Welcome back to my Home Movies! This week, I’m actually doubling back to last week for my top pick. We can pretend there’s some strategy, but in truth…I got the date wrong on one of my favorite films of the year hitting shelves. It’s Zach Braff‘s A Good Person, so today, we make up for that mistake. Read on for more…

Joey’s Top Pick

Metro-Goldwyn-Mayer

A Good Person

Florence Pugh and Morgan Freeman are at the tops of their respective games in Braff’s latest writing and directing project. I spoke to Braff here about the film, which is a conversation well worth checking out. Freeman and especially Pugh elevate Braff’s movie from good to great. I raved about the flick here in my review, which started off like so:

Zach Braff as a filmmaker has proven to be a storyteller I deeply respond to. Garden State and Wish I Was Here are brilliantly effective quirky dramedies, establishing his specific voice. I even really enjoyed his remake of Going in Style, which he only directed, as opposed to writing and directing his other features. Now, with A Good Person, Braff has showcased the same feel for characters and emotions, while telling a more mature and far more complex tale. Not everyone will be expecting what he has in store for audiences here, but I was blown away. This film is the class of the year so far, cinematically.

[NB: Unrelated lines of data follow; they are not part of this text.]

{"compound": "FrRb₂SiF₇", "space_group": "P4/mbm", "method": "r2SCAN", "conduction-band effective mass parallel to the ab plane [mₑ]": 0.46, "effective mass of electrons along the crystallographic c axis [mₑ]": 0.45}
{"compound": "LaCmCl₆", "space_group": "P-6", "method": "r2SCAN+rVV10", "nearest-neighbour distance d(Cm–Cl) [Å]": 2.89, "distance between the nearest lanthanum and chlorine atoms [Å]": 2.93}
{"compound": "La-Cu compound La₃Cu₁₁", "space_group": "Immm", "method": "r2SCAN", "cell volume per atom [Å³/atom]": 17}
{"compound": "cesium cobalt bromide (Cs₆Co₃Br₁₄)", "space_group": "P1", "method": "r2SCAN+U+rVV10", "average Bader volume per Cs atom [Å3]": 38.8, "average Bader volume per Co atom [Å3]": 12.8, "average Bader volume per Br atom [Å3]": 40.3}
{"compound": "phosphammite ((NH₄)₂HPO₄)", "method": "r2SCAN+rVV10", "b-axis hole effective mass [mₑ]": 21, "hole eff. mass (8° from [10−1]) [mₑ]": 22, "hole eff. mass (10° from [101]) [mₑ]": 36}
{"compound": "Li₃Zn₂SbO₆", "space_group": "C2/m", "method": "r2SCAN", "b-axis hole effective mass [mₑ]": 2.0, "hole eff. mass (8° from [101]) [mₑ]": 2.4, "hole eff. mass (7° from [10−1]) [mₑ]": 4.1}
{"compound": "C₂₆H₁₆N₄O₄", "space_group": "P-1", "method": "r2SCAN+rVV10", "electron density-of-states effective mass [mₑ]": 5.7, "conduction-band effective DOS at room temperature [cm⁻³]": 3.4e+20, "energy difference between the first and second conduction bands [eV]": 1.82, "effective hole mass [mₑ]": 6.1, "hole DOS effective mass [mₑ]": 4.6, "hole effective density of states (Nv) at room temperature [cm⁻³]": 2.5e+20}
{"compound": "Sc4Pt2Cu3", "space_group": "P-3m1", "method": "r2SCAN", "cell volume per atom [Å³/atom]": 17}
{"compound": "Zn2InGa2", "space_group": "P4/mbm", "method": "r2SCAN", "interband part of Im ε(ω) at a photon energy of 0.5 eV": 273, "interband part of Im ε(ω) at a photon energy of 0.75 eV": 108, "interband part of Im ε(ω) at a photon energy of 1 eV": 53, "interband part of Im ε(ω) at a photon energy of 1.25 eV": 35, "interband part of Im ε(ω) at a photon energy of 1.5 eV": 22, "interband part of Im ε(ω) at a photon energy of 2 eV": 11}
{"compound": "Mn-Fe-Co compound MnFe₁₄Co", "space_group": "Cmmm", "method": "r2SCAN", "N(EF) [per eV per atom]": 0.60}
{"compound": "Th6Mg23", "space_group": "Fm-3m", "method": "r2SCAN", "closest Mg–Mg contact distance [Å]": 2.92, "distance between the nearest thorium and magnesium atoms [Å]": 3.46}
{"compound": "Hf-Cu-Zn compound HfCu₂Zn", "space_group": "Fm-3m", "method": "r2SCAN", "interband part of Im ε(ω) at a photon energy of 3 eV": 9.3, "interband part of Im ε(ω) at a photon energy of 5 eV": 11}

A Good Person is Braff working in a whole new key. To be sure, having a muse in Florence Pugh changes the dynamic a bit, though it’s certainly not the only factor. It just seems like he’s telling a more mature story. His emotions and sense of humor are still fully in evidence, flowing through each character, but here, there’s tragedy compounded on to it all. It easily could have turned into a mess, or rang false, but that’s decidedly not the case. It all builds to a satisfying conclusion that had me openly weeping.

Also Available This Week

Universal Pictures

Assassin Club

The Event: The Complete Series (TV)

The L Word Generation Q: Season Three (TV)

La Brea: The Complete Second Season (TV)

Mafia Mamma (director Catherine Hardwicke interviewed here)

Rare Objects

Renfield

Tulsa King: The Complete First Season (TV)

Criterion Corner

Criterion

The Rules of the Game

From The Criterion Collection: “Considered one of the greatest films ever made, Jean Renoir’s The Rules of the Game is a scathing critique of corrupt French society cloaked in a comedy of manners in which a weekend at a marquis’s country château lays bare some ugly truths about a group of haut-bourgeois acquaintances. The film has had a tumultuous history: it was subjected to cuts after the violent response of the audience at its 1939 premiere, and the original negative was destroyed during World War II; it wasn’t reconstructed until 1959. That version, which has stunned viewers for decades, is presented here.”